The implant is primarily focused on stealing files and uploading live location data. The implant requests commands from a command and control server every 60 seconds.

(My italics. Source.)

What was accessed?

In short, pretty much everything.

Encrypted files: The implant had access to all database files using popular encrypting apps like Whatsapp, Telegram and iMessage. The stolen content contained the unencrypted, plain-text of the messages sent and received. There was no need to break the encryption. Unencrypted messages were taken from the phone’s screen.

Email and private messages: All Gmail messages and conversations on Google Hangouts were uploaded by the implant.

Contacts: The implant took copies of the user’s complete contacts database.

Photos: Yep, them too.

GPS tracking: If the device was online, the implant uploaded the user’s location once per minute.

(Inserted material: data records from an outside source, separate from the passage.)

orthorhombic Cu₂PbTe₃ in No. 44 (at 2 GPa) was studied in PET-OMat-S (machine-learned potential), where its isotropic shear modulus μ (Hill approximation) equals 10.31 GPa, its E_VRH equals 29.05 GPa, its Poisson's ratio νH in the Hill approximation equals 0.409, its polycrystalline longitudinal sound velocity equals 3.128 km s⁻¹, its polycrystalline transverse sound velocity equals 1.230 km s⁻¹ and its ΘD (elastic) equals 134.9 K.

Within HSE, monoclinic ScAg₃As₂O₈ in No. 12 (+2.4% biaxial strain in the (100) plane, other dimensions held) is found to have a calculated bandgap energy of 2.72 eV.

tetragonal UMn₂Sn₂ in No. 139 was studied in r²SCAN (remark: not the ground state; doubtful), where its formation energy from the elements equals -0.08 eV per atom.

Within SOGGA, rhombohedral CoPd₂PtTe₆ in No. 148 is found to have a mean atomic volume of 21.9 Å3/atom.

Experiment gives TaB (Cmcm) a volume of 11.21 Å³/atom (diffraction). cubic TaB in No. 225 was studied in TPSS, where its mean atomic volume equals 12.0 Å3/atom.

Ga7N5P2 in I-4m2 (-1% uniaxial strain along [001]) was studied in r²SCAN, where its ⟨ε⊥⟩ equals 0.345 %.

Within GGA-PBEsol, orthorhombic MgLi₂SiS₄ in No. 39 is found to have a highest phonon frequency at q = 0 for the cell used in the calculation of 607.6 1/cm and an E − E(I4̄2m ordering) of 150.4 meV per atom.

FePtCo14 in Amm2 was studied in GGA-PBEsol, where its mean atomic volume equals 10.8 Å3/atom.

Within PET-OMAD-S (machine-learned potential), hexagonal BaPd₂ in No. 191 is found to have a bulk modulus K of 61 GPa.

rhombohedral Al₇P₄Sb₃ in No. 146 was studied in PET-OMat-S (machine-learned potential), where its formation energy from the elements equals -0.39 eV per atom.

Within GGA-PBEsol, Mn3Mg3Se2Te4 in Cm is found to have a formation energy from the elements of -0.46 eV per atom.

cubic NpCo₂ in No. 227 (+1.5% biaxial strain in the (001) plane) was studied in DFT-LDA, where its magnetization M equals 0.60 μ_B/atom.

Keychain: A device’s keychain contains a huge number of credentials and certificates used by the device. For example, if your phone connects to your home Wi-Fi network, the SSID and password for it are stored in the keychain to save you having to re-enter them each time you get home. The keychain also contains tokens used by services such as Google’s Single-Sign-On that enables Google apps to access the user’s account. By uploading these, the attackers could then use them to maintain access to the user’s account, even once the implant was no longer running!

Whodunnit?

The implications are huge. The fact that this attack used 14 zero-day exploits and went undetected by for at least two years is a massive slap in the face for Apple, and the iPhone’s reputation as being secure and virtually unhackable is in tatters. What’s more, in the words of Project Zero’s Ian Beer, this attack shows “the capability to target and monitor the private activities of entire populations in real time.”

So whodunnit? We don’t know yet. Google hasn’t released details of the malicious servers involved or where they were hosted, but the number of exploits used and the sheer scale of the attack suggests a state sponsor. “To be targeted might mean simply being born in a certain geographic region or being part of a certain ethnic group.”

Twenty years ago, if I’d suggested that in the future everyone would carry a personal tracker that gave governments, corporations and malicious individuals access to all our movements, private communications, contacts and photograph albums there’d have been outrage. Now we rush out and buy them and boast about them to our friends.

What can iPhone users do?

It’s a two-step process:

  1. Make sure you have the very latest security update. Go here.
  2. Pray Apple haven’t fucked up again.

Given the increasing sophistication of these attacks, that’s about all you can do. Apart from switching the damn thing off.